*Task item*.
Using the project description for the wav2vec speech-to-text model, answer the following:
1. Which two languages does the data cover?
2. Which notebook is to be used for analyzing training results?
3. With what tool are configurations managed?

This project aims to train a wav2vec
model for speech-to-text tasks using both Vietnamese and English data. Here is the structure and setup of the project.
ASR/ ├── configs/ │ ├── config.yaml │ ├── data/ │ │ └── default.yaml │ ├── training/ │ │ └── default.yaml │ ├── wandb/ │ └── default.yaml ├── data/ │ ├── raw/ │ ├── processed/ │ ├── exploration/ ├── notebooks/ │ ├── data_exploration.ipynb │ ├── training_analysis.ipynb ├── scripts/ │ ├── data_preprocessing.py │ ├── train.py │ ├── utils.py ├── models/ │ ├── checkpoints/ │ ├── wav2vec_model.py ├── logs/ │ ├── wandb/ ├── environment.yml └── README.md
-
Create and activate the conda environment:
conda env create -f environment.yml conda activate speech_to_text
-
Preprocess data:
python scripts/data_preprocessing.py
-
Train the model:
python scripts/train.py
-
Explore data and training results:
- Use
notebooks/data_exploration.ipynb
for data exploration. - Use
notebooks/training_analysis.ipynb
for analyzing training results.
- Use
Configurations are managed using Hydra. Modify the configs/config.yaml
or create new configurations in the configs/
directory.
We use wandb
for logging. Ensure you have set up your wandb
account and updated the configs/wandb/default.yaml
with your project name and entity.

*Data shown*.
PBEsol predicts that a (11-20) slab of Rh2Zn4GeSi (P-6m2, #187) (film thickness 6.1 Å) has a work function of 4.79 eV.

LDA predicts that the (10-11) surface of AlB2-type TiB2 (P6/mmm) (12.1 Å film) has a work function of 4.88 eV. When TiB2 (P6/mmm) is measured, the work function is 3.95 eV (Richardson constant A = 35 A/cm2/K2, thermionic emission).

HISS gives a (100) surface slab of BaRh2GeP (thickness ≈ 8 Å, Ir substituted for the outermost Rh) a work function of 4.07 eV.

PBEsol gives a (010) slab of intermetallic MnFe4 (Fmmm, #69) (film thickness 7.8 Å) (remark: doubtful) a work function of 4.93 eV.

WC gives a 2D sheet of TaSn3S6Se2 (remark: doubtful) a work function of 5.44 eV.

PBEsol gives the (10-11) surface of RuIr2Si2 (P-3m1) (11.4 Å film) a work function of 4.83 eV.

TASK predicts that the (010) surface of AuSn (Pnma) (10.7 Å film) has a work function of 4.15 eV.

r²SCAN+D3(BJ) predicts that a sheet of PtPd2Te3Se3 (R3) (3 layers) (remark: doubtful) has a work function of 4.54 eV.

PBEsol gives the (110) surface of V3Rh7 (C2/m) (14.5 Å film) a work function of 4.75 eV.

HSE12 gives a 2D sheet of tin titanium niobium sulfide SnTiNb2S8 (Cm, #8) (1 layer thick) a work function of 5.99 eV.

LDA predicts that a (101) surface slab of intermetallic Pd2AgCu3 (thickness ≈ 8 Å, indexed as {310} in the underlying cubic cell, Au substituted for the outermost Cu) has a work function of 5.06 eV.

HSE06 gives the (0001) surface of RhCu3Ga3 (P63/m) (8.2 Å film) a work function of 4.64 eV.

*Answer to this problem*.
1. Vietnamese and English.
2. notebooks/training_analysis.ipynb
3. Hydra.